Pentecost: Week 1 (17/05/2026)
Jon Searle shared with us today about the remarkable story behind Pentecost — not just as a New Testament event, but as the fulfilment of something God had been building toward for centuries.
From Passover to Pentecost: The Bigger Story
Most of us, when we hear the word "Pentecost," immediately think of the Holy Spirit. And rightly so. But Jon opened up a much richer picture by taking us back to the very beginning of Israel's story. Passover, he explained, was God's act of rescue — freeing His people from centuries of slavery in Egypt. That Liberation, celebrated annually, was never meant to be the end of the story. It was the beginning.
God then instructed Israel to count fifty days from Passover, and on that fiftieth day - Shavuot in Hebrew, Pentecost in Greek - to celebrate the Feast of Weeks. Over time, Jewish tradition came to associate this festival not just with the harvest, but with another great event: God meeting His people at Mount Sinai.
At Sinai, there was fire, smoke, thunder, and God's voice. God gave His people the law — not as a burden, but as a lamp. "They saw it as a light," Jon reminded us. The law showed Israel how to walk with God. It was precious to them. But it had a limitation: it could show the way without providing the power to walk it.
What Changed at Pentecost
Jon used a vivid image to bring this home. Imagine a ship at sea at night, engine broken, waves crashing. Then light breaks through - the captain can suddenly see the rocks ahead. The light is genuinely helpful. But it does nothing to fix the engine.
That, Jon said, is what the law did. It illuminated the danger, showed the path, but left people without the power to change course.
When the Holy Spirit came at Pentecost in Acts 2 - with fire, sound, and rushing wind - those present would have immediately recognised the echoes of Sinai. God was doing it again, but differently. As theologian Gordon Fee put it: "Torah observance does not work.
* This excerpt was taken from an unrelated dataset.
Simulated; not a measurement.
{"formula": "Zn3Se2S", "space_group": "Cc", "property": "point defect", "of": {"defect": "Se on S's site"}, "method": {"name": "r²SCAN supercell at one k-point, searched from several starting structures in PBEsol, corrected for its size, and set against HSE06's band edges", "program": "VASP 6.6.1, with our DFT code for the band edges and the permittivity, and pydefect 0.10.1 for the correction"}, "notes": ["An electron that might trap itself beside it wasn't sought. Only the nearest neighbours are listed, so longer bonds may be left out. HSE06 often makes so wide a gap too narrow, by a few tenths of an eV or, in the widest, by over 2 eV, so levels may lie further from one edge or both than is given, and one just inside the true gap may be missed. The edges' error also passes into the formation energies of charged states, and of those with a shallow or localised carrier.", "The remaining notes are on the crystal's structure and ground state.", "The gap in r²SCAN is typically 20 to 30% too narrow, by our tests."], "structure": {"cell": {"a": 6.825, "b": 11.823, "c": 6.822, "beta": 109.44}, "sites": [["Zn", "4a", 0, 0.0775, 0], ["Zn", "4a", 0.0034, 0.2432, 0.513], ["Zn", "4a", 0.0186, 0.4165, 0.0135], ["Se", "4a", 0.3817, 0.084, 0.1335], ["Se", "4a", 0.3826, 0.2521, 0.6334], ["S", "4a", 0.3823, 0.4187, 0.1342]], "relaxed_in": "r²SCAN", "starting_structure": "a calculated one from the Alexandria database"}, "values": {"host_band_gap_eV": 2.67, "stable_charges": [0], "transition_levels": [], "formation_energy_with_fermi_level_at_valence_band_top_eV": {"0": -0.03}, "formation_energy_with_fermi_level_in_mid_gap_eV": -0.03, "growth_for_these_energies": {"favours_the_defect": "most", "chemical_potentials_from_elements_at_0_K_eV": {"Se": 0.0, "S": -0.26}, "in_equilibrium_with": ["the phases into which the crystal would decompose, in its place", "solid ZnS from the Materials Project", "solid ZnSe from the Materials Project"]}}, "ground_state": {"method": "r²SCAN", "program": "our DFT code", "energy_above_hull_meV_per_atom": 5, "magnetic_order": "none"}, "notes_on_the_results": {"notes": ["Charges from +2 to −2 were calculated, in a supercell of 48 atoms whose images lie 10.4 Å apart. There, at one mean-value k-point, away from Γ, VASP relaxed 15 defect structures with PBEsol, and then, with r²SCAN, the best at each charge that the defect held. A relaxation stops, often at its first step in the second functional, once it is predicted to gain under 4 meV more in the first or 8 meV in the second, and that gain is counted. One that runs out of steps may have up to 50 meV left. The size correction (after Kumagai and Oba) uses a static permittivity of 9.2.", "Aligned by the mean electrostatic potential, HSE06's valence-band top lies 0.36 eV below r²SCAN's, and its conduction-band bottom 0.21 eV above r²SCAN's, whose gap is 2.10 eV with the supercell's settings. Unless it is said below, a deep level stays put while those edges move, so its depth changes by that edge's shift.", "The defect is neutral at every Fermi level, with no level in the gap.", "At a charge of 0, it has 4 Zn at 2.44 Å, where S had 4 Zn at 2.35 Å.", "These energies put the crystal 5 meV per atom above its competing phases of other formulas, which is within the functional's error, so it is taken as level with them, which narrows the chemical potentials' range or fixes them.", "When neutral it costs about nothing, so it mixes freely with the host."], "on_the_method": {"known_error": "This sort of defect wasn't checked systematically, but donors' levels deeper than 0.1 eV were 0.4 eV from measured ones on average, and anion vacancies' 0.6 eV; formation energies were 0.5 eV off for Schottky and Frenkel pairs, nearly all in halides, and a like calculation of neutral oxygen vacancies was 0.8 eV off."}}, "run_times": {"this_property": ["Our DFT code, r²SCAN single point (12 atoms, 36 k-points): 8 s on 4 vCPUs (AMD EPYC 9R45).", "Our DFT code, HSE06 single point with band energies (12 atoms, 36 k-points, bands at 1 k-point): 87 s on 16 vCPUs (AMD EPYC).", "Our DFT code, r²SCAN single point with band energies (12 atoms, 80 k-points, bands at 4 k-points): 19 s on 4 vCPUs (Intel Xeon).", "Our DFT code, r²SCAN DFPT Γ-point phonons, permittivity and Born charges with their ground state (12 atoms, 4×4×4 k-mesh, 6×6×6 k-mesh for the density and further k-points of its own for the field's response): 2.6 min on 16 vCPUs (AMD EPYC).", "pydefect, finite-size charge corrections, 12 runs: 2 s each on 4 vCPUs (AMD EPYC), summing to 24 s.", "Its runs, timed or not, include those on the perfect crystal, and any on an element, but not those behind its hull of competing phases."]}}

It may make people religious, but it fails to make them truly righteous."
At Pentecost, the Holy Spirit didn't just shine a light from outside. He got in the boat. He fixed the engine. As St Augustine wrote: "What is God's law written by God Himself in the hearts of men, but the very presence of the Holy Spirit?"
Walking with the Spirit
The final section of the sermon brought this beautifully to earth. Jon described the Christian life not as being handed a map and told to get on with it, but as a journey — the Holy Spirit walking with us, forming us, empowering us.
In Jesus' day, disciples walked behind their rabbi, watching how he lived, how he spoke, how he treated people. They believed that if you followed someone long enough, you'd begin to resemble them. Jon quoted Gordon Fee again:
"Walk with the Spirit long enough and, almost without realising it, you begin to resemble the one you're walking with."
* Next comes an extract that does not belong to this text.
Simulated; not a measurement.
{"formula": "LaYAu4", "space_group": "P4/mmm", "property": "orbital make-up of the electronic states", "method": {"name": "r²SCAN, with Löwdin's projections of the states", "program": "our DFT code", "known_error": "In our tests on 61 crystals, our DFT code and VASP agreed within 0.05 eV on a centre and 1 point on a share nine times in ten, but another choice of orbitals often changes a share by 10 to 60% of itself, and typically moves a centre by 0.1 eV, or by 0.3 for an early metal's d and 0.7 for a metal's p."}, "notes": ["Our DFT code projects the states on free atoms' orbitals, made orthogonal by Löwdin's method, and our own script averages over energy, so counts and shares are approximate.", "A shell's centre is the mean energy of the middle 80% of its filled states, over all its element's atoms, and its marks are the means around their 10% and 90% points. Its count includes its share of the bonds, so a formally empty shell has one too.", "Energies are from the Fermi level, and states are counted down to −12 eV, or −17 for La 5d and Y 4d. A shell may have gaps between its marks, so its centre is a mean and needn't be a level. Weight in a distant band can pull a mark far out, and the centre too.", "Densities of states are of both spins, and are converged to about 5%, except beside narrow peaks and in dips. Those at the Fermi level are averaged over about 0.1 eV, so beside a steep edge they take in its tail.", "The d shells of La and Y are wide enough to take in part of the neighbours' states, so their weight in the filled states and at the Fermi level can be too high.", "The f shell of La is empty in the free atom, so its count is mixed in from other states, and its weight in the filled states and at the Fermi level depends much on the projection.", "These states are calculated without spin–orbit coupling, which would split Au 5d."], "caution": "Some of these results are doubtful; see the notes after them.", "values": {"filled_shells": {"La 5d": {"electrons_per_atom": 2.3, "centre_eV": -2.97, "lower_mark_eV": -5.9, "upper_mark_eV": -0.4}, "La 4f": {"electrons_per_atom": 0.2, "centre_eV": -2.73, "lower_mark_eV": -5.5, "upper_mark_eV": -0.2}, "Y 4d": {"electrons_per_atom": 2.2, "centre_eV": -3.1, "lower_mark_eV": -6.0, "upper_mark_eV": -0.3}, "Au 5d": {"electrons_per_atom": 9.6, "centre_eV": -4.77, "lower_mark_eV": -5.8, "upper_mark_eV": -3.7}}, "states_at_the_fermi_level_per_eV_per_atom": 0.45, "mean_states_per_eV_per_atom_in_ranges_from_the_fermi_level": {"−1.5 to 0 eV": 0.31, "−0.3 to 0 eV": 0.44, "0 to 0.3 eV": 0.46, "0 to 1.5 eV": 0.51}, "shares_at_the_fermi_level_percent": {"La 5d": 25, "Y 4d": 24, "Au 5d": 6, "La 4f": 4, "the rest": 41}, "states_at_the_fermi_level_per_eV_per_atom_of_its_element": {"La 5d": 0.68, "La 4f": 0.12, "Y 4d": 0.65, "Au 5d": 0.041}}, "structure": {"cell": {"a": 3.808, "c": 9.255}, "sites": [["La", "1a", 0, 0, 0], ["Y", "1d", 0.5, 0.5, 0.5], ["Au", "2g", 0, 0, 0.3417], ["Au", "2h", 0.5, 0.5, 0.1775]], "relaxed_in": "r²SCAN", "starting_structure": "a calculated one from the Alexandria database"}, "ground_state": {"method": "r²SCAN", "program": "our DFT code", "energy_above_hull_meV_per_atom": 44, "magnetic_order": "none"}, "notes_on_the_results": {"notes": ["Within 1.5 eV of the Fermi level the density of states, per eV and atom and averaged over about 0.1 eV, is highest (0.75) at +1.30 eV. Within 1.5 eV of the Fermi level it is lowest (0.17) at −1.15 eV.", "The rest of the states lies in shells that aren't named, such as most elements' outer s, or in no orbital, as between the atoms. At the Fermi level it is so large that the named shells are a poor description. Most metals' empty p shells aren't projected on, so their neighbours' counts and shares take in part of that weight."]}, "run_times": {"this_property": ["Our DFT code, r²SCAN single point with density of states (6 atoms, 324 k-points, 2,023-point k-mesh for the density of states): 20 s on 4 vCPUs (AMD EPYC)."]}}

This has practical weight. Jon was direct: it matters how we live - our relationships, our thought lives, how we speak about people behind their backs, how we handle money, whether we forgive. Not because God is standing over us with a clipboard, but because He loves us and wants to occupy us. Holy Spirit, Jon said, is sometimes depicted as a dove - and if a dove rested on your shoulder, every step you took would be with that dove in mind. Slowly. Gently. Carefully.